Þorkell Sigurbjörnsson

(1938 - 2013)

Icelandic

One of the most prominent Icelandic composers, Þorkell Sigurbjörnsson was born on 16 July 1938 in Reykjavik, Iceland. Sigurbjörnsson wrote prolifically in a number of genres and was known internationally as both a composer and pianist, frequently giving performances of his own works both nationally and internationally. Born to Sigurbjörn Einarsson, professor of theology and later Protestant bishop of Iceland, Sigurbjörnsson sought cultural, religious and intellectual ideologies from within the family home. His cultural inheritance is embedded within his many works, which are somewhat characterised by their often programmatic and expressive nature.

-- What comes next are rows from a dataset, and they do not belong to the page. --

chromium monosilicide [#198] by r2SCANh -> volume 12.5 Å³/atom; vs measured: volume 12.33 Å³/atom (diffraction)
LiBiBr4 [#12] by r2SCAN+D4 -> volume 30.5 Å³/atom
Within PBEsol, iridium-site indium (In<sub>Ir</sub>) in NiCo<sub>5</sub>Ir (I4mm, tetragonal) (1 in 5) is found to have a substitution energy E<sub>sub</sub> of 0.23 eV. Within HSEsol, a sheet of HPbOI is found to have a computed largest energy gap near the Fermi level of 3.330 eV and a computed occupied-unoccupied gap of 3.330 eV. Within RPA@PBEsol, Ru<sub>3</sub>Ni<sub>5</sub> (Amm2, orthorhombic) (remark: doubtful: it includes the strain energy of another functional's geometry) is found to have an enthalpy of mixing ΔH<sub>mix</sub> with respect to pure P63/mmc ruthenium and P63/mmc nickel of 125.8 meV per atom. Hf<sub>3</sub>N (P6<sub>3</sub>22, hexagonal) was studied in LDA, where its electronic density of states near the Fermi level (within about 0.4 eV) equals 0.567 states/eV per atom.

{"compound": "AgBeNaSe4Si", "space_group": "I-4, tetragonal", "method": "WC", "remark": "doubtful: it includes the strain energy of another functional's geometry", "ΔH_mix relative to BeAg2SiSe4 (I-4) and BeNa2SiSe4 (I-4) [meV per atom]": 29.06}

First-principles data

compound & space group & method & remark & piezoelectric charge coefficient d11 [pC/N] & piezoelectric charge coefficient d12 [pC/N] & piezoelectric charge coefficient d13 [pC/N] & piezoelectric charge coefficient d15 [pC/N] & piezoelectric charge coefficient d24 [pC/N] & piezoelectric charge coefficient d26 [pC/N] \\
\hline
Cd2OS & Cm & r2SCAN meta-GGA & signs depend on the cell's orientation & 11.8 & -4.3 & -10.2 & 6.3 & -28.4 & -8.4 \\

Composer, conductor and pianist, Sigurbjörnsson began his musical studies in 1946 at the Conservatory of Reykjavik where he studied the piano, alongside violin and organ. He furthered his musical study at the Hamline University in Minnesota, studying composition under Russel G.Harris and later turning his attention to electronic music, working alongside Kenneth Gaburo and Lejaran A.Hiller at the University of Illinois. In 1962 he attended composition classes with Ligeti and Boulez before returning to the Conservatory of Reykjavik to teach composition and music theory. During his time at the Conservatory of Reykjavik, Sigurbjörnsson played a key role in the development of the department of composition and music theory.

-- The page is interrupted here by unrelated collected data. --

Calculated properties

PBE gives the (100) surface of PtNiSi2 (Pmn21) (7.0 Å film) a specific surface energy of 1.57 J m-2.
PBE gives the (100) surface of IrCuAl4 (I422) (6.1 Å film) a specific surface energy of 1.48 J m-2.
r²SCAN predicts that the (100) TaMoC<sub>2</sub> surface (Imm2, orthorhombic) (8.8-Å-thick slab) (remark: doubtful: it includes the strain energy of another functional's geometry) has a specific surface energy of 2.99 J m-2.
LDA predicts that the (100) surface of NiZnAl4 (I422) (6.0 Å film) (remark: doubtful: it includes the strain energy of another functional's geometry) has a specific surface energy of 1.28 J m-2.
LDA predicts that the (11-20) surface of Al3P2As (P3m1) (9.8 Å film) (remark: doubtful: it includes the strain energy of another functional's geometry) has a specific surface energy of 1.01 J m-2.
PET-MAD-S 1.6 (machine-learned potential) gives the (100) surface of ScZr3Si4 (Imm2) (7.6 Å film) a specific surface energy of 2.30 J m-2.
PET-OMat-S (machine-learned potential) predicts that the (110) VCo<sub>2</sub>Al surface (Fm-3m, cubic) (4.0-Å-thick slab) has a specific surface energy of 2.14 J m-2.
MACE-MPA-0 (machine-learned potential) predicts that the (001) pyrite-type PtP<sub>2</sub> surface (11.4-Å-thick slab) has a specific surface energy of 1.25 J m-2.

Upon his return to Iceland, Sigurbjörnsson worked as a composer, pianist, critic and commentator for Icelandic broadcasting. A pioneer of the changing face of Icelandic music and an avid promotor of Icelandic contemporary music. As an active performer he frequently toured with Canadian flautist Robert Aitken, and cellist Hafliði Hallgrimsson. In 1963 he became chairman of the music group ‘Musica Nova’, who initiated the programming of avant-garde music in Iceland at a time in which much of the core classical repertory was yet to be established. Alongside this, he was the president and secretary of the Society of Icelandic Composers, the artistic director of the Biennial Reykjavik International Festival of the Arts and founder member of the Icelandic Music Information centre. He was a creative associate of the Centre for Creative and Performing Arts, New York (1973), a guest of the Centre for Music Experiment at the University of California, San Diego (1975), and a lecturer at the Shanghai Conservatory (1995).

Sigurbjörnsson was an energetic supporter of both his contemporaries and pupils, many of whom are now represented in the succeeding generations of Icelandic composers. One of the most important composers of contemporary music in Northern Europe and a seminal figure in Icelandic music, he remains Iceland’s most prolific composer with an oeuvre of over 350 works, ranging from children’s songs to large-scale orchestral works.